--- What is required ---
In the forum reply about reading large files in Python, what fix is suggested to avoid running out of memory?

--- Given text ---
######

Loading contents behind the scenes

Thu May 22 09:51:35 EDT 2008

On 2008-05-22, s0suk3 at gmail.com <s0suk3 at gmail.com> wrote:
> Hi, I wanted to know how cautious it is to do something like:
>
> f = file("filename", "rb")
> f.read()
>
> for a possibly huge file. When calling f.read(), and not doing
> anything with the return value, what is Python doing internally? Is it
> loading the content of the file into memory (regardless of whether it
> is discarding it immediately)?

I am not a Python interpreter developer, but as user, yes I'd expect that to
happen. The method doesn't know you are not doing anything with its return
value.

> In my case, what I'm doing is sending the return value through a
> socket:
>
> sock.send(f.read())
>
> Is that gonna make a difference (memory-wise)? I guess I'm just
> concerned with whether I can do a file.read() for any file in the
> system in an efficient and memory-kind way, and with low overhead in
> general. (For one thing, I'm not loading the contents into a
> variable.)

Doesn't matter. You allocate a string in which the contents is loaded (the
return value of 'f.read()', and you hand over (a reference to) that string to
the 'send()' method.

Note that memory is allocated by data *values*, not by *variables* in Python
(they are merely references to values).

> Not that I'm saying that loading a huge file into memory will horribly
> crash the system, but it's good to try to program in the safest way
> possibly. For example, if you try something like this in the

Depends on your system, and your biggest file.

At a 32 bit platform, anything bigger than about 4GB (usually already at around
3GB) will crash the program for the simple reason that you are running out of
address space to store bytes in.

To fix, read and write blocks by specifying a block-size in the 'read()' call.

Sincerely,
Albert

######

--- Information provided ---
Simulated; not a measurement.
{"formula": "La4Ag2AuGa", "space_group": "R-3m", "property": "relaxed structure and formation energy", "method": {"name": "r²SCAN", "program": "dft", "known_error": "On alloys and other crystals with few anions or none in our tests, it missed measured formation enthalpies by 0.05 eV per atom and volumes by 1.5% on average. Its competing phases and elements may have used any of our builds. Put on one zero, their energies agreed within 0.13 meV per atom in nine of ten, but about one magnetic run in fifty ended in another state."}, "notes": ["A learned potential took the relaxation's first steps, and DFT finished it. No distortion of lower symmetry was looked for, except any that an order of spins or orbitals brings, so the crystal may be unstable against one.", "The values with spin–orbit coupling rest on a further run, with no atom moved. All the others leave it out.", "The hull is built from a list of measured and predicted phases of these elements, in the same method. Most of those were relaxed by a learned potential and then loosely by DFT, which in a few left the potential's cell as it was.", "In our tests the cohesive energies of 22 transition metals missed by 0.4 eV per atom on average, and a compound carries its elements' errors in proportion.", "The states at the Fermi level are averaged over about 0.1 eV.", "A label such as La1 counts that element's sites, in the structure's order.", "The formation energy is relative to double hcp La, fcc Ag, fcc Au and α-Ga.", "Our list of phases has no other structure of this formula, so none was compared."], "values": {"formation_energy_eV_per_atom": -0.508, "energy_above_hull_meV_per_atom": 25, "cohesive_energy_eV_per_atom": 3.97, "band_gap_eV": 0.0, "states_at_fermi_level_per_eV_per_atom": 0.8, "unenhanced_sommerfeld_coefficient_mJ_per_K2_per_mol_of_atoms": 1.89, "density_g_per_cm3": 7.9, "volume_Å3_per_atom": 27.28, "magnetic_order": "none", "formation_energy_with_spin_orbit_eV_per_atom": -0.516, "band_gap_with_spin_orbit_eV": 0.0, "states_at_fermi_level_with_spin_orbit_per_eV_per_atom": 0.77, "dimensions_of_bonding": 3, "is_polar": false, "nearest_neighbours_Å": {"La–Ag": 3.23, "La–Au": 3.24, "La–Ga": 3.3}, "neighbours": {"La1": "4 Ag at 3.23 Å, 1 Au at 3.24 Å, 3 Ga at 3.30 Å and 6 La (3 at 3.78 and 3 at 3.85 Å)", "La2": "3 Au at 3.28 Å, 1 Ga at 3.31 Å, 4 Ag (3 at 3.33 and 1 at 3.38 Å) and 6 La (3 at 3.77 and 3 at 3.78 Å)", "Ag": "8 La (4 at 3.23, 3 at 3.33 and 1 at 3.38 Å)", "Au": "8 La (2 at 3.24 and 6 at 3.28 Å) [cube]", "Ga": "8 La (6 at 3.30 and 2 at 3.31 Å)"}, "shortest_distances_of_other_pairs_Å": {"Ag–Ga": 3.73, "Ag–Au": 3.86}, "lowest_mixture_of_other_formulas": [{"formula": "La4Ag3Au", "space_group": "Pm", "share_of_atoms": 0.5, "formation_energy_eV_per_atom": -0.427, "structure_is_from": "OQMD"}, {"formula": "LaGa", "space_group": "Cmcm", "share_of_atoms": 0.25, "formation_energy_eV_per_atom": -0.69, "structure_is_from": "the Materials Project"}, {"formula": "La2AgAu", "space_group": "P2_1/m", "share_of_atoms": 0.25, "formation_energy_eV_per_atom": -0.585, "structure_is_from": "OQMD"}], "energy_above_that_mixture_meV_per_atom": 25}, "structure": {"cell": {"a": 5.359, "c": 26.322}, "sites": [["La", "6c", 0, 0, 0.1231], ["La", "6c", 0, 0, 0.3742], ["Ag", "6c", 0, 0, 0.2458], ["Au", "3a", 0, 0, 0], ["Ga", "3b", 0, 0, 0.5]], "relaxed_in": "r²SCAN", "before_relaxation": {"source": "a calculated one from the Alexandria database", "space_group": "R-3m", "cell": {"a": 5.37, "c": 26.401}, "sites": [["La", "6c", 0, 0, 0.1234], ["La", "6c", 0, 0, 0.3744], ["Ag", "6c", 0, 0, 0.2457], ["Au", "3a", 0, 0, 0], ["Ga", "3b", 0, 0, 0.5]]}}, "notes_on_the_results": {"notes": ["No lower state came from starting with parallel or opposed spins."]}, "run_times": {"relaxation_and_ground_state": ["The learned potential PET-MAD, first guess at the structure, which DFT may not use (8 atoms): 10 s on 4 vCPUs (AMD EPYC).", "r²SCAN single point, 9 runs (8 atoms): from 9 s (196 k-points, light settings) to 27 s (196 k-points, spin-polarised, light settings) on 4 vCPUs (Intel Xeon), summing to 2.8 min.", "r²SCAN single point, 2 runs (16 atoms, 98 k-points, spin-polarised, light settings): 14 s each on 16 vCPUs (Intel Xeon).", "r²SCAN relaxation (8 atoms, 196 k-points, 5 steps): 6 s on 16 vCPUs (Intel Xeon).", "r²SCAN single point with band energies (8 atoms, 242 k-points, bands at 98 k-points): 29 s on 4 vCPUs (Intel Xeon).", "r²SCAN single point with density of states (8 atoms, 108 k-points, 864-point k-mesh for the density of states): 24 s on 4 vCPUs (Intel Xeon).", "r²SCAN+SOC single point with density of states (8 atoms, 108 k-points, 864-point k-mesh for the density of states): 20 s on 16 vCPUs (Intel Xeon).", "Together these used 30 vCPU-minutes."]}}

######

--- Result ---
Read and write the file in blocks by giving a block size in the 'read()' call.